I am not a big expert on this area, but I was wondering if Reagan knew what kind of a evil bastard this guy was? Did he later distances himself from the real crap starting coming out? Durning the 80's right in this country suffered from "My guys are not evil thugs" world view that the left so often does with left wing dictators. Sense I keep on forgiving lefties for not realizing right away how very evil some of their comunest buddies were, it only seems fair I do the same for Reagan.
Derek
Posted by: Derek | October 09, 2003 at 05:15 AM
I'm an evangelical Christian and stories like this are always a tough read for me. I once had to confront one of the elders at my church when he praised Fredrick Chiluba's regime which was in charge of Zambia at the time.
While not this bad, it was nothing I would be happy to associate with my faith or my God.
Posted by: Herman | October 09, 2003 at 12:47 PM
Randy:
Remember the pope's visit to Guatemala and asked Rios Montt to spare the lives of some prisoners but orders them executed instead?
I also remember one of those bone chilling moments in life. There was a video of Rioss Monnt and his camerilla. I mean junta and he gave one of those fiery speeches about how he was goint to wipe out the communist rebels etc etc.
Rios Montt is one rationally deranged guy
xavier
Posted by: xavier | October 09, 2003 at 03:28 PM
Derek,
If Reagan didn't know, then he was in denial. Every NGO that deals with human rights issues was reporting on how horrible Rios Montt was.

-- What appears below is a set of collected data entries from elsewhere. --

Output of a DFT surrogate for real and hypothetical materials (not first-principles results).

We ran ML-r2SCAN+rVV10 on Ni (111) bonded to rhombohedral trifluoride-structured AlF3 (01−12) (remark: this method failed a lab check) and found that its separation work is 0.44 J/m^2.

We ran ML-r2SCAN+rVV10 on Pd (001) bonded to β-NaFeO2-structured MgSiN2 (010) (remark: this method failed a lab check) and found that its separation work is 2.07 J/m^2.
Pr3WO6(BiO3) (space group P6_3) by ML-HSE06 (remark: 4f levels left out) -> predicted E_g 4.1 eV
Fr6NiBr8 (space group Fm-3m) by ML-HSE06 -> predicted E_g 3.7 eV
RbY5Ge6S2O26 (space group P-1) by ML-HSE06 -> predicted E_g 5.6 eV
K8H3Cl4F (space group R-3m) by ML-HSE06 -> predicted E_g 5.2 eV
Ge2(IrO3)(IrO4) (space group P1) by ML-HSE06 -> predicted E_g 1.9 eV
BiGa17Mo3S36 (space group P1) by ML-HSE06 -> predicted E_g 1.3 eV
EuV4CoO10 (space group Pm) by ML-HSE06 -> predicted E_g 0.4 eV
Ca2Mg7Zn2NiO12 (space group P3m1) by ML-DD-RSH-CAM with spin-orbit coupling -> predicted E_g 5.8 eV
C13H9ClO2 (space group Pnnm) by ML-HSE06 -> predicted E_g 3.4 eV
AgCuBeGeS4 (space group I-4) by ML-HSE06 -> predicted E_g 2.3 eV
Ca3La4CdSi4O22 (space group P3) by ML-G0W0 with spin-orbit coupling -> predicted E_g 5.7 eV
Ba15MgZr4Ti12O48 (space group R3m) by ML-HSE06 -> predicted E_g 4.2 eV
Ca2Nd2Al2GeO10 (space group P1) by ML-HSE06 (remark: 4f levels left out) -> predicted E_g 5.8 eV
Sc3Mn3Tl3Mo6S20 (space group Imma) by ML-HSE06 -> predicted E_g 1.0 eV
Na7Ac2Mg7Si7H7O31 (space group P-1) by ML-HSE06 -> predicted E_g 6.3 eV
AgNaS (space group Cm) by ML-HSE06 -> predicted E_g 2.1 eV
TlBi4Eu6AlS18 (space group Pm) by ML-HSE06+D3 -> predicted E_g 0.6 eV
C15H12N4O4S (space group P-3m1) by ML-HSE06 -> predicted E_g 2.9 eV
TmV3WO8 (space group C2/m) by ML-HSE06 (remark: 4f levels left out) -> predicted E_g 1.2 eV
LaRhF6 (space group P1) by ML-DD-r2SCANH with spin-orbit coupling -> predicted E_g 6.4 eV
SrIn2O6 (space group P-31m) by an ML model of an optimally tuned hybrid with spin-orbit coupling -> predicted E_g 4.7 eV
K2Pt3SnSe6 (space group P-3m1) by ML-HSE06 -> predicted E_g 1.7 eV
Lu3Mg2CrSe4S4 (space group R-3m) by ML-HSE06 -> predicted E_g 2.1 eV
ordered CdSnPb3Se1.5S4.5 (space group Cc) by an ML model of an optimally tuned hybrid with spin-orbit coupling -> predicted E_g 1.7 eV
Machine-learning estimates for real and hypothetical materials (not simulated directly):

Q: What does ML-r²SCAN give for amorphous Ga26.1In7.8Sn5.1O61 (remark: a learned potential made the glass)?
A: The static relative permittivity ε_r is 12.9.

Q: What does ML-r²SCAN give for amorphous Ta25.6Al4.2O70.2 (remark: a learned potential made the glass)?
A: The static relative permittivity ε_r is 16.3.

Q: What does ML-r²SCAN give for amorphous Ge14.8Si13.1Al6.5O65.6 (remark: a learned potential made the glass)?
A: The static relative permittivity ε_r is 5.16.

Q: What does ML-r²SCAN give for amorphous GaGeSe (atomic ratio Ga:Ge:Se = 31:7:62) (remark: a learned potential made the glass)?
A: The static relative permittivity ε_r is 11.2.

Task: estimate the ML-r²SCAN result for amorphous Zn45.7Al3.4O50.9 (remark: a learned potential made the glass).
Answer: static relative permittivity ε_r 11.7

Q: What does ML-r²SCAN give for amorphous Ta17.8Lu6.9P4.1Ga2.5O68.8 (remark: a learned potential made the glass)?
A: The static relative permittivity ε_r is 13.7.

Task: estimate the ML-r²SCAN result for amorphous Ga31.8Ti3.9Y3.5O60.8 (remark: a learned potential made the glass).
Answer: static relative permittivity ε_r 13.0

Task: estimate the ML-r²SCAN result for amorphous Sn82Pt12Al6 oxide (remark: a learned potential made the glass).
Answer: static relative permittivity ε_r 14.4

Q: What does ML-r²SCAN give for amorphous SiN:H (46 at.% Si, 11 at.% N and 43 at.% H, mass density 1.798 g cm⁻³) (remark: a learned potential made the glass)?
A: The static relative permittivity ε_r is 7.7.

Q: What does ML-r²SCAN give for amorphous SbSe (atomic ratio Sb:Se = 9:91) (remark: a learned potential made the glass)?
A: The static relative permittivity ε_r is 10.9.

Task: estimate the ML-r²SCAN result for amorphous Hf20.8Y20O34.3N24.9 (remark: a learned potential made the glass).
Answer: static relative permittivity ε_r 21.9

Task: estimate the ML-r²SCAN result for amorphous As36Ta22S42 (remark: a learned potential made the glass).
Answer: static relative permittivity ε_r 14.8

Task: estimate the ML-r²SCAN result for amorphous Ta37Hf33Ti17Zr13 oxide (remark: a learned potential made the glass).
Answer: static relative permittivity ε_r 20.4

Task: estimate the ML-r²SCAN result for amorphous Zn26.7Al13.3Mg3.2Ga2.8O54 (remark: a learned potential made the glass).
Answer: static relative permittivity ε_r 10.7

Q: What does ML-r²SCAN give for amorphous Al31.1Ti5.8La1.9O61.2 (remark: a learned potential made the glass)?
A: The static relative permittivity ε_r is 11.7.

Q: What does ML-r²SCAN give for amorphous Si28.2Ge7.5O50.2N14.1 (remark: a learned potential made the glass)?
A: The static relative permittivity ε_r is 5.25.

# Predictions of a model fitted to DFT for known or invented materials (not first-principles results)

A neutral Np monovacancy in K$_2$UNp$_2$Se$_6$ (No. 12) (Np-rich) was studied in ML-r²SCAN+rVV10, where its formation energy E$_f$ equals 3.98 eV.
A neutral In monovacancy in InS$_3$ (No. 1) (In-rich) was studied in ML-r2SCAN meta-GGA, where its formation energy E$_f$ equals 2.55 eV.
Within ML-r²SCAN+U, a neutral Sr monovacancy in SrMn(PO$_4$)$_2$ (No. 147) (Sr-rich) is found to have a formation energy E$_f$ of 12.27 eV.
A neutral Ti monovacancy in Ti$_3$SnO$_8$ (No. 121) (Ti-rich) was studied in ML-r2SCAN meta-GGA, where its formation energy E$_f$ equals 14.02 eV.
A neutral H monovacancy in C$_{17}$H$_{12}$BrCl$_4$NO$_2$ (No. 4) (H-rich) was studied in ML-r2SCAN meta-GGA, where its formation energy E$_f$ equals 1.81 eV.
Within ML-r2SCAN meta-GGA, a neutral O vacancy in Sr8MgAl3Sb4O24 (P4/m) (O-rich) is found to have a formation energy E$_f$ of 0.41 eV.
A neutral Ga monovacancy in CaNb$_4$Ga$_2$Fe$_2$Pt$_{20}$ (No. 14) (Ga-rich) was studied in ML-r2SCAN meta-GGA, where its formation energy E$_f$ equals 2.07 eV.
Within ML-r2SCAN meta-GGA, a neutral O monovacancy in praseodymium niobate (No. 88) (O-rich) is found to have a formation energy E$_f$ of 6.28 eV.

The difference with Reagan (the man who claimed that the SS soldiers buried at Bitburg were also "victims" of the Nazis) was that he ignored anything that didn't confirm his preconceptions about things. He was willing to distort reality (in the case of the El Mozote Massacre), have his Secretary of State smear people (Alexander Haig saying that the four nuns raped and murdered by the Salvadoran military were "running a roadblock"), engage in an end-run around the Constitution (Iran-Contra) and act like he knew nothing about it.
The sole exception was with Pinochet in 1986. When it became abundantly clear that Pinochet would not willingly let democracy return to Chile and with the full knowledge that Jeane Kirkpatrick's support for Latin dictators like Pinochet was becoming an embarrassment, they finally started pressuring him.